### Source passage
◆ ◆ ◆
Re: (OPE-L) recent references on 'problem' of money commodity?

From: cmgermer@UFPR.BR
Date: Mon Nov 29 2004 - 18:29:12 EST


Rakesh wrote:

> At 11:20 AM -0200 11/23/04, cmgermer@UFPR.BR wrote:
>>The fact that gold still performs fundamental functions of
>>money is clear before our eyes. Why should we deny it? ... (T)hus, if one
>>looks at the *monetary sphere* of today with Marxian eyes, one sees gold
>>very distinctly in fundamental monetary functions.
>
> OK,  Claus, gold was traditionally used by central banks as a 'war
> chest' to provide security in the vent of a crisis.

Claus:
I would express this in a different way: in capitalism gold performs the
function of hoarding, representing the sum of different reserves which
each capital has to hold both as a condition as an effect of its regular
functionning. With the development of the banking system led by a central
bank, those reserves were converted into functionning capital through
credit and into a small single national reserve held by the central bank.
At this point the main functions of money (=gold) are three (since it no
longer functions as means of circulation): means of payment for the
payment of the balances of both domestic and international compensation;
and an additional fraction as a war chest in your terms. Thus, the latter
function is not an imposition of the process of reproduction of global
capital.


Rakesh:
> However, it was
> of little use during the collapse of the Asian Tiger economies. Being
> less liquid than forex reserves, it can't be readily used to defend a
> national currency from speculative attacks. It was growingly
> considered more of a "commodity" than an "asset". Of course this may
> or is changing with a flight out of  all  major currencies to gold,
> and convertibility may be forced on central banks. But this is not
> yet clear before our eyes.  So I don't understand what proves to you
> (and Paul B) that gold is still performing in Nov 2004 the
> fundamental functions of money.

Claus:
I think one has to examine the framework of the international monetary
system after the monetary crisis of the 60s and 70s. The US has been able
to impose a paper dollar standard and the abandonment of gold for
international payments. For international purposes the national standards
of prices are not defined in terms of gold, but in terms of a basket of
national currencies, and the dollar has been converted into the privileged
means of international payments and of international reserves. This has
been crucial for the US, since if gold went on being accepted as a means
of international payments, the gold reserves of the US would run out. On
the other hand, I think one cannot interpret this as an arbitrary
imposition of the US without economic grounds. The economic ground is
that, although a country cannot convert their dollars into gold, it is
able to convert it in almost every kind of asset – financial or physical –
in the USA and in other countries. I think if the US were unable to secure
its economic superiority (industrial and financial and military), it would
be unable to secure the position of the dollar as the world paper
standard.

What I think can be proved is that gold is still performing the functions
of money as an international monetary reserve, as private means of
hoarding, and also as part of the domestic monetary reserve of the central
banks. In addition to that, it must be performing the fundamental function
of measure of value if the theory that only a commodity is able to perform
the function of the distribution of social labor.
◆ ◆ ◆
### Exercise
From the sentence in the mailing-list post on gold as money that begins "What I think can be proved", list every role in which gold is said to be still performing the functions of money.

### Information provided
◆ ◆ ◆
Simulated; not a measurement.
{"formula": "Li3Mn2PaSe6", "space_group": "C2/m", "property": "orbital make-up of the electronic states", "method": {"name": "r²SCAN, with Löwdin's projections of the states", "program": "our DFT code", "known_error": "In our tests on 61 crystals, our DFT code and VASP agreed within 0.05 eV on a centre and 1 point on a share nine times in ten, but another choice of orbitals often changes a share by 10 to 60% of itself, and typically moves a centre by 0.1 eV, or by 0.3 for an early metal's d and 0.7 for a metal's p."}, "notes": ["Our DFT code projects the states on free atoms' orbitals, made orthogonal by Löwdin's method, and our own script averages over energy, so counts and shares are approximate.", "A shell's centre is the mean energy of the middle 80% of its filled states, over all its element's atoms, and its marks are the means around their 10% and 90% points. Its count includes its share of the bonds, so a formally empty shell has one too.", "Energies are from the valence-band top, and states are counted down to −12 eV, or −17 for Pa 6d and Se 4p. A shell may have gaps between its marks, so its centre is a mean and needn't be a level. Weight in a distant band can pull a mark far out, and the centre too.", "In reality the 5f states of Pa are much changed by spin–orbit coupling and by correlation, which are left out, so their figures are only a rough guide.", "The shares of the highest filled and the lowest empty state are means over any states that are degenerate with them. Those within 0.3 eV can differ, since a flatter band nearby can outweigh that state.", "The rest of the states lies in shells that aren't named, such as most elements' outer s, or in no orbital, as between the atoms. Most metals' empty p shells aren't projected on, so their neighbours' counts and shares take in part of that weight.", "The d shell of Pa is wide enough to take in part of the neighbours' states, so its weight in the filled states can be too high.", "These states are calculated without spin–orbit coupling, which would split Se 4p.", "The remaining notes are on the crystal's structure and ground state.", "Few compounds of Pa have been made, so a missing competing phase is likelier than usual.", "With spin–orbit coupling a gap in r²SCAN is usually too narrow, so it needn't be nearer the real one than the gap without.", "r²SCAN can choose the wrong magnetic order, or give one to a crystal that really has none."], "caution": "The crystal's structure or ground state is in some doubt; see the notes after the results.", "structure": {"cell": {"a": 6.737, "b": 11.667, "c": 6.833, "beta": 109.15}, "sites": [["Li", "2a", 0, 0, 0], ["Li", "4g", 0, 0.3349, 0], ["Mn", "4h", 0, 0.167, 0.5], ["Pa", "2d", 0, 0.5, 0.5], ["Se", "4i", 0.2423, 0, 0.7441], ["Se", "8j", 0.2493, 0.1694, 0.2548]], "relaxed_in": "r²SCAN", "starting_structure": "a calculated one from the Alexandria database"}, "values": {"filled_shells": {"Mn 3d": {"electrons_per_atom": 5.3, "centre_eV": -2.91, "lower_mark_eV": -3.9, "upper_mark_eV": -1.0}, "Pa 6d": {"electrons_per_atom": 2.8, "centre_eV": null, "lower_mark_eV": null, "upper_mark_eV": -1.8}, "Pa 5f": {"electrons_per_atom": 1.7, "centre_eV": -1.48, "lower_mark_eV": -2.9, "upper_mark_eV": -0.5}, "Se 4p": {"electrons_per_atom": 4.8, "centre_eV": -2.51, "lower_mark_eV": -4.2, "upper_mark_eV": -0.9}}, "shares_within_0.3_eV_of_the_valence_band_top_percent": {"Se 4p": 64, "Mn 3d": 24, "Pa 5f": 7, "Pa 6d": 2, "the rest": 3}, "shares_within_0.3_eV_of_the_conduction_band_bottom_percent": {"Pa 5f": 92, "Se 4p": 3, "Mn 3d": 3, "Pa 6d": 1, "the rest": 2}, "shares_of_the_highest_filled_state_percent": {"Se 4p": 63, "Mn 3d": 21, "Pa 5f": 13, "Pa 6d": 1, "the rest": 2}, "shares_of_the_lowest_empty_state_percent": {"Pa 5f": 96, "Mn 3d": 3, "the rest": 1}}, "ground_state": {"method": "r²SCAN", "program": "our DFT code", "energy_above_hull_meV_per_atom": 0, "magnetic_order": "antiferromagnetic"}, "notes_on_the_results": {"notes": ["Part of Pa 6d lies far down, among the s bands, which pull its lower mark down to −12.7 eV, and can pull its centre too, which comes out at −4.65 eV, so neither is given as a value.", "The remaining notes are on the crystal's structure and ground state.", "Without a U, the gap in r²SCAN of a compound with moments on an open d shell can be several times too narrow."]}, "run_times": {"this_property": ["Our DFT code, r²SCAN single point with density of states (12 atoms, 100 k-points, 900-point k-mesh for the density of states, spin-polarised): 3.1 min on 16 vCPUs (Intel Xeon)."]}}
◆ ◆ ◆
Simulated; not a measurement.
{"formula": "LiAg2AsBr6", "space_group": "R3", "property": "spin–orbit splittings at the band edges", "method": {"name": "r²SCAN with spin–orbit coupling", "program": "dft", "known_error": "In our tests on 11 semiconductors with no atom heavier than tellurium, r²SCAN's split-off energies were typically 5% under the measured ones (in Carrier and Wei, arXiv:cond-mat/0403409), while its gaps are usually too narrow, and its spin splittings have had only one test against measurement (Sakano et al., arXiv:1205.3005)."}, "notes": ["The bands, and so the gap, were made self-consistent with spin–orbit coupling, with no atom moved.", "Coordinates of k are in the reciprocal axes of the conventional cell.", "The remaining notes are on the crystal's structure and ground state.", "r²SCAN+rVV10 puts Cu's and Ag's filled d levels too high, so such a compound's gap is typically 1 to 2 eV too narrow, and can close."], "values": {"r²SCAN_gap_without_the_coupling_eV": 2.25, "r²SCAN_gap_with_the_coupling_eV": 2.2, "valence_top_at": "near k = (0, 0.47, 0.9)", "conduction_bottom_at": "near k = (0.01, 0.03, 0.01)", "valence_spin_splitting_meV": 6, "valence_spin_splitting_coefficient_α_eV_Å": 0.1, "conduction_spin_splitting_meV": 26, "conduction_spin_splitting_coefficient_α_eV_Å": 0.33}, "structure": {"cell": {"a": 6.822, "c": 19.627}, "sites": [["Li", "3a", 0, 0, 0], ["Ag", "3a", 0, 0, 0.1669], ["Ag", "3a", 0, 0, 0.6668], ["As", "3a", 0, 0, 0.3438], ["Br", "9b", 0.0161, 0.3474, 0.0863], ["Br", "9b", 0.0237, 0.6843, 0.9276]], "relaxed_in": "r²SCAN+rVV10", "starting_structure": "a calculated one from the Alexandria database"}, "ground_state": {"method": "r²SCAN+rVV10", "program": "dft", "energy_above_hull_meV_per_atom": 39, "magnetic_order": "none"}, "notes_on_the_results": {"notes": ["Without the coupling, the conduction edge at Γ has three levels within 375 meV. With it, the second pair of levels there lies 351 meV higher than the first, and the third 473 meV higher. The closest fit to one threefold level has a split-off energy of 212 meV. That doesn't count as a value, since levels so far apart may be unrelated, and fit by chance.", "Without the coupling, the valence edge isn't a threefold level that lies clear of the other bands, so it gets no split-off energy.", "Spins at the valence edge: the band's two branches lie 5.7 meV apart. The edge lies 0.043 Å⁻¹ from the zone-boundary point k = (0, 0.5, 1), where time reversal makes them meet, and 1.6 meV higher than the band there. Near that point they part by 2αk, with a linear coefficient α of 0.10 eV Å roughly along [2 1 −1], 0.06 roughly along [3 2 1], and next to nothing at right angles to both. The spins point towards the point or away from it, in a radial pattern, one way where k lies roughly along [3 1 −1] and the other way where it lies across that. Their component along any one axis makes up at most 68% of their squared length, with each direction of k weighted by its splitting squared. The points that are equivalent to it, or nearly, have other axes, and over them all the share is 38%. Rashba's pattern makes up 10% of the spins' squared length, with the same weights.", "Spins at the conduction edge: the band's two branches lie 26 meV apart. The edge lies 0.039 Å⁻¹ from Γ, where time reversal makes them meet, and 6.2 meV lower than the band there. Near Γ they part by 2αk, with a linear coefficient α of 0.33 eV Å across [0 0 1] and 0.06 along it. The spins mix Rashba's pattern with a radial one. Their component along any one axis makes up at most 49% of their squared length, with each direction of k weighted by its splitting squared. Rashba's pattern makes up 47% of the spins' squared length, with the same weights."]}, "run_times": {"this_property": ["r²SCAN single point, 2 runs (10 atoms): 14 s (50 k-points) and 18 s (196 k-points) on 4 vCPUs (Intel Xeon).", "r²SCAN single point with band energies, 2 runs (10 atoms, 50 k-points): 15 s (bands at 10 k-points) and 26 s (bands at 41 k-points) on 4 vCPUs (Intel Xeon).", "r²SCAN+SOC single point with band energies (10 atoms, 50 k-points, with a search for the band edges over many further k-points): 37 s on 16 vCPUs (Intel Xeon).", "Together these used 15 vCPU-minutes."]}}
◆ ◆ ◆
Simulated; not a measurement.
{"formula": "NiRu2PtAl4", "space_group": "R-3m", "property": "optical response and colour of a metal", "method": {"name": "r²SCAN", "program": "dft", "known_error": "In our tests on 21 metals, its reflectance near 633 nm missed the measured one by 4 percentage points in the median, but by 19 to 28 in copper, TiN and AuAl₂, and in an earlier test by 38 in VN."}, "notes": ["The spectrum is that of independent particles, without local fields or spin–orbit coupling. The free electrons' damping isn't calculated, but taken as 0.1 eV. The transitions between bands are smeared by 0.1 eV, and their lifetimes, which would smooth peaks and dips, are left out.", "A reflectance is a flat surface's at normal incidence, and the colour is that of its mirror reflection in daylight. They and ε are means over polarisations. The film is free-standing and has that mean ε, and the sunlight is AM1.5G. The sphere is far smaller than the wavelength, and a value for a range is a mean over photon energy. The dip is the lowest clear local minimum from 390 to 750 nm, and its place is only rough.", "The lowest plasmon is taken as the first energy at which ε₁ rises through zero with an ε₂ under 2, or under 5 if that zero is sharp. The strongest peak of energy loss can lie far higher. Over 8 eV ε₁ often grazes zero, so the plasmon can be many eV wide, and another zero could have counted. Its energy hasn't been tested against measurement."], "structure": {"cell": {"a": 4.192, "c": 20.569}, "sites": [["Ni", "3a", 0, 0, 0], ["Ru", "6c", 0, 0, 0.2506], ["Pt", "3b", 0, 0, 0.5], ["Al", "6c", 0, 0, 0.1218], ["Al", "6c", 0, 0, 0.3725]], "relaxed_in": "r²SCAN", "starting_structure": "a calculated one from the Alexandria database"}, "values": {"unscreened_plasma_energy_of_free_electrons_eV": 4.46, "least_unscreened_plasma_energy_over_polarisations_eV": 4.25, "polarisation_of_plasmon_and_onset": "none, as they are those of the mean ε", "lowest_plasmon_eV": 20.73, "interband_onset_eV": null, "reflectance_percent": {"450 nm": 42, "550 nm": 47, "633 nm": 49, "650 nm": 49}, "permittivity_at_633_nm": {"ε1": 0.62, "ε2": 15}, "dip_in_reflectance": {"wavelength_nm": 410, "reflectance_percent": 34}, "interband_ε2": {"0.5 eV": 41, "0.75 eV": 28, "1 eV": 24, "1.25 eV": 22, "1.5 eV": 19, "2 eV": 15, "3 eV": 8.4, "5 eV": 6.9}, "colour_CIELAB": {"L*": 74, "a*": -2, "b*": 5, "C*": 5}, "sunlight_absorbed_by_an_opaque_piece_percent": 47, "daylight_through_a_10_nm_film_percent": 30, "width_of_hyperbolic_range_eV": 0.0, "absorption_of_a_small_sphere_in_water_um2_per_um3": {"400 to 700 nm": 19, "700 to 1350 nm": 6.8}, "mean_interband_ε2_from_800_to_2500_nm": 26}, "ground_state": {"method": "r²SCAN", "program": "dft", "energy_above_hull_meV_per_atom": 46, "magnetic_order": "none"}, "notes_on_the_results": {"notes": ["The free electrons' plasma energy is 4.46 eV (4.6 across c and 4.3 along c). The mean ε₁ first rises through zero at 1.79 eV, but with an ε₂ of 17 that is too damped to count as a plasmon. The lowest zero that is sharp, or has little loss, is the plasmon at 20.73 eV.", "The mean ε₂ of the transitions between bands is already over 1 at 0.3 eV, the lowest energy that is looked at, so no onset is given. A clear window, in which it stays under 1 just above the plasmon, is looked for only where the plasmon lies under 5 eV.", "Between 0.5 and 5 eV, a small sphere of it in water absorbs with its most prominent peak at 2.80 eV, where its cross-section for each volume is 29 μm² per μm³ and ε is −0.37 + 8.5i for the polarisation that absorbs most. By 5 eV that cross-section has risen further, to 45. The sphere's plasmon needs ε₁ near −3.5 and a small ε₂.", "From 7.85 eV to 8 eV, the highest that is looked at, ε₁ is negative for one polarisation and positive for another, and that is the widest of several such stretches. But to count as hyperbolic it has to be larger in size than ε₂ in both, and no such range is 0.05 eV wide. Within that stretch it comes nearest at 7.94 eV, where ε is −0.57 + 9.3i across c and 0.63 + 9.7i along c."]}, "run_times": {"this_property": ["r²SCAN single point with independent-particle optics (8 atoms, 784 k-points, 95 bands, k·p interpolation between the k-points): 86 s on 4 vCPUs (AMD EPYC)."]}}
◆ ◆ ◆
### Exercise output
- International monetary reserve
- Private means of hoarding
- Part of the domestic monetary reserve of the central banks